Re: [BUG] SNAT sometimes allows packets to pass through unchanged

From: Patrick McHardy
Date: Thu Feb 12 2009 - 00:19:05 EST


Alan Stern wrote:
I'm seeing some strange behavior on my firewall, which is running Fedora 8's version of 2.6.26. Every so often a packet with a private source address is sent out the public interface unchanged, when it should be dropped.

This happens when internal hosts are slow to close their end of a TCP connection. For example:

Internal host A (using a private address) initiates a TCP
connection to an external server B.

Data is sent back and forth.

External host B sends a FIN and host A responds with ACK.

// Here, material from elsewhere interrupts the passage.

harmonic transition-state theory on rev-vdW-DF2 run on the reaction AlI4* → AlI3* + I* on Al-terminated Al3Ta(110) (remark: this method missed its lab check on barriers) finished: lg(k_rev/s⁻¹) at 300 °C, site-normalised, unit coverages = 5.7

Several minutes later (after the tracking for this connection
has expired), host A sends a FIN to host B. This packet
goes through the firewall unchanged and is sent out the
public interface with the private source address intact.

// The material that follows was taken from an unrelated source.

With HSE12, we obtain for the Nb-Mo compound Nb5Mo4 (space group P-3m1, #164) a theoretical band gap of 0.00 eV.
Calculations on TiNbMoAl2 (space group P-1) with WC yield a theoretical band gap of 0.00 eV.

Now I would expect that such packets would be dropped, because they don't belong to an existing connection and they can't be the start of a new connection. The fact that this doesn't happen indicates there is a bug in the netfilter code somewhere.

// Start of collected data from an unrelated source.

Simulation summary

trigonal NiAl2 (P-3m1, trigonal), (11-20)-oriented surface, 7.0 Å thick film by DFT (PBE) -> density of states within about 0.2 eV of the Fermi energy 0.574 states/eV per atom
cubic ZrSiO4 (zirconium(IV) silicate) (F-43m, cubic), gallium replacing silicon (Ga_Si), sublattice concentration 1/4 by DFT (PBEsol) -> total spin magnetic moment of the cell 1 Bohr magnetons, maximum spin magnetic moment on a single atom 0.090 Bohr magnetons
LiIrGa2, (110)-oriented film, thickness ≈ 8 Å, Ag substituted for the outermost Li by DFT (PBEsol) -> density of states within about 0.2 eV of the Fermi energy 0.440 states/eV per atom
Ga2TeSe (P3m1), sheet, 1 layer by HSE06@PBE (remark: doubtful) -> ionization potential 5.8 eV
cubic double perovskite Ba2CaMoO6, (110)-oriented surface, 12.0 Å thick film by DFT (PBE) -> ionization potential 4.9 eV
cubic Sc4AlRu3 (Im-3m, cubic) by PET-OMat-S (machine-learned potential) -> heat of formation -0.5 eV/atom
MgHfO3 (R3c), neutral O interstitial, 40-atom cell by DFT (PBEsol) -> calculated widest band gap in the vicinity of the Fermi level 4.096 eV, calculated energy gap between occupied and unoccupied states 4.096 eV
fluorite-type lutetium dihydride by r2SCAN+D3(BJ) (remark: doubtful: it includes the strain energy of another functional's geometry) -> heat of formation -0.8 eV/atom; vs lab value: formation enthalpy = -208 kJ/mol
orthorhombic VTaO4 (Cmmm, orthorhombic), neutral vanadium-on-tantalum antisite defect, supercell size: 24 atoms, reference: pure elements by DFT (PBE) -> defect formation energy 0.9 eV
Sc2InN3 (P-3m1), C substituting for N (next to 3 In and 3 Sc), 1 in 12 by DFT (PBEsol) (remark: doubtful: it includes the strain energy of another functional's geometry) -> substitution energy 3.7 eV
rhombohedral Cs2LiCoF6 (R-3m, rhombohedral) by MACE-MPA-0 (machine-learned potential) -> average volume per atom 17 Å³/atom
orthorhombic CuSn4 (Ccce, orthorhombic) by SCAN (remark: doubtful: it includes the strain energy of another functional's geometry) -> heat of formation 0.1 eV/atom
monoclinic Ni3Sn4 (C2/m, monoclinic), (001)-oriented surface, 15.0 Å thick film by DFT (PBEsol) -> surface energy γ 1.1 J/m^2
Ta2O5 (tantalum(V) oxide), (010)-oriented film, thickness ≈ 13 Å, Se substituted for the outermost O by DFT (PBE) -> E_vac − E_F 4.3 eV
W2MoTe3Se3, 2D sheet by DFT (PBE) (remark: doubtful) -> E_vac − E_CBM 3.8 eV
C (carbon), substitutional lithium (Li_C) in a sheet, with 3.12% lithium by HSE06 hybrid DFT (remark: doubtful) -> E_vac − E_CBM 3.0 eV
ScInSi2O7 (C2) by DFT (PBEsol) -> average high-frequency dielectric constant 3.546
η-AuSn4 (Ccce, orthorhombic), (001)-oriented surface, 9.8 Å thick film by DFT (PBE) -> E_vac − E_F 4.3 eV
monoclinic SnGeSi8C10 (Pm, monoclinic) by revPBE (remark: doubtful) -> electron effective mass m* 0.38 m_0
triclinic Sb4Se3Te3 (P-1, triclinic), bromine replacing selenium (Br_Se) (3-fold site), sublattice concentration 1/9 by PBEsol+D3(BJ) (remark: doubtful: it includes the strain energy of another functional's geometry) -> substitution energy 0.1 eV
monoclinic Ta2Mo2S5Se3 (Pm, monoclinic) by HSE06 hybrid DFT -> calculated E_g 0.0 eV
trigonal In3GaTe2Se2 (P3m1, trigonal), arsenic replacing selenium (As_Se) (next to 3 Ga), sublattice concentration 1/8 by PBE+D3(BJ) -> unit cell dimension a 4.121 Å, unit cell dimension c 16.47 Å, mean distance between the dopant and its 3 nearest neighbours 2.523 Å, volume change per atom -1.232 %
tetragonal WMoCuAl5 (P4/mmm, tetragonal) by DFT (PBEsol) -> density of states within about 0.4 eV of the Fermi energy 0.163 states/eV per atom
monoclinic YNbO4 (yttrium orthoniobate) (P2/c, monoclinic), (001)-oriented surface, 13.1 Å thick film by revPBE -> E_vac − E_CBM 3.7 eV
hexagonal WMoSe4 (P-6m2, hexagonal), antimony replacing molybdenum (Sb_Mo), sublattice concentration 1/4 by rev-vdW-DF2 -> substitution energy 4.6 eV
Sn3SSe5, 2D sheet by DFT (PBEsol) (remark: doubtful) -> E_vac − E_CBM 5.2 eV
orthorhombic Ga3AsSb2 (Imm2, orthorhombic), (100)-oriented surface, 8.6 Å thick film by r2SCAN meta-GGA (remark: doubtful: it includes the strain energy of another functional's geometry) -> surface energy γ 0.6 J/m^2
PtPdNi2 (Pmmm), (110) surface, 4.3 Å film by DFT (PBE) -> E_vac − E_F 5.2 eV
orthorhombic ZrGeSi (F222, orthorhombic), (110)-oriented surface, 8.9 Å thick film by DFT (PBEsol) -> ⟨d_NN⟩ 2.628 Å, slab thickness between the outermost nuclei 8.037 Å, separation of the closest pair of atoms 2.538 Å
monoclinic Li2HfO3 (lithium metahafnate) (C2/c, monoclinic), (010)-oriented surface, 13.4 Å thick film by DFT (PBEsol) -> E_vac − E_CBM 2.3 eV
monoclinic AlInGa6As8 (Pm, monoclinic) by MACE-MPA-0 (machine-learned potential) -> heat of formation -0.3 eV/atom
tetragonal InAg (P4/mmm, tetragonal) by revPBE (remark: doubtful: it includes the strain energy of another functional's geometry) -> enthalpy of mixing ΔH_mix with respect to pure I4/mmm indium and I4/mmm silver 19.04 meV atom⁻¹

If the connection has already timed out (from conntracks perspective),
it has lost its state. Unless connection pickup is enabled, the packet will be marked as INVALID because it doesn't belong to a connection.
You can control dropping of these packets yourself by adding the
appropriate "-m state --state INVALID" rules. That said, there were
some bugs in the past few releases that caused some bad interaction
between TCP and TCP conntrack (not sure anymore which one of both was
to blame). Its possible that this is the root cause for this, so
you might want to consider a kernel update.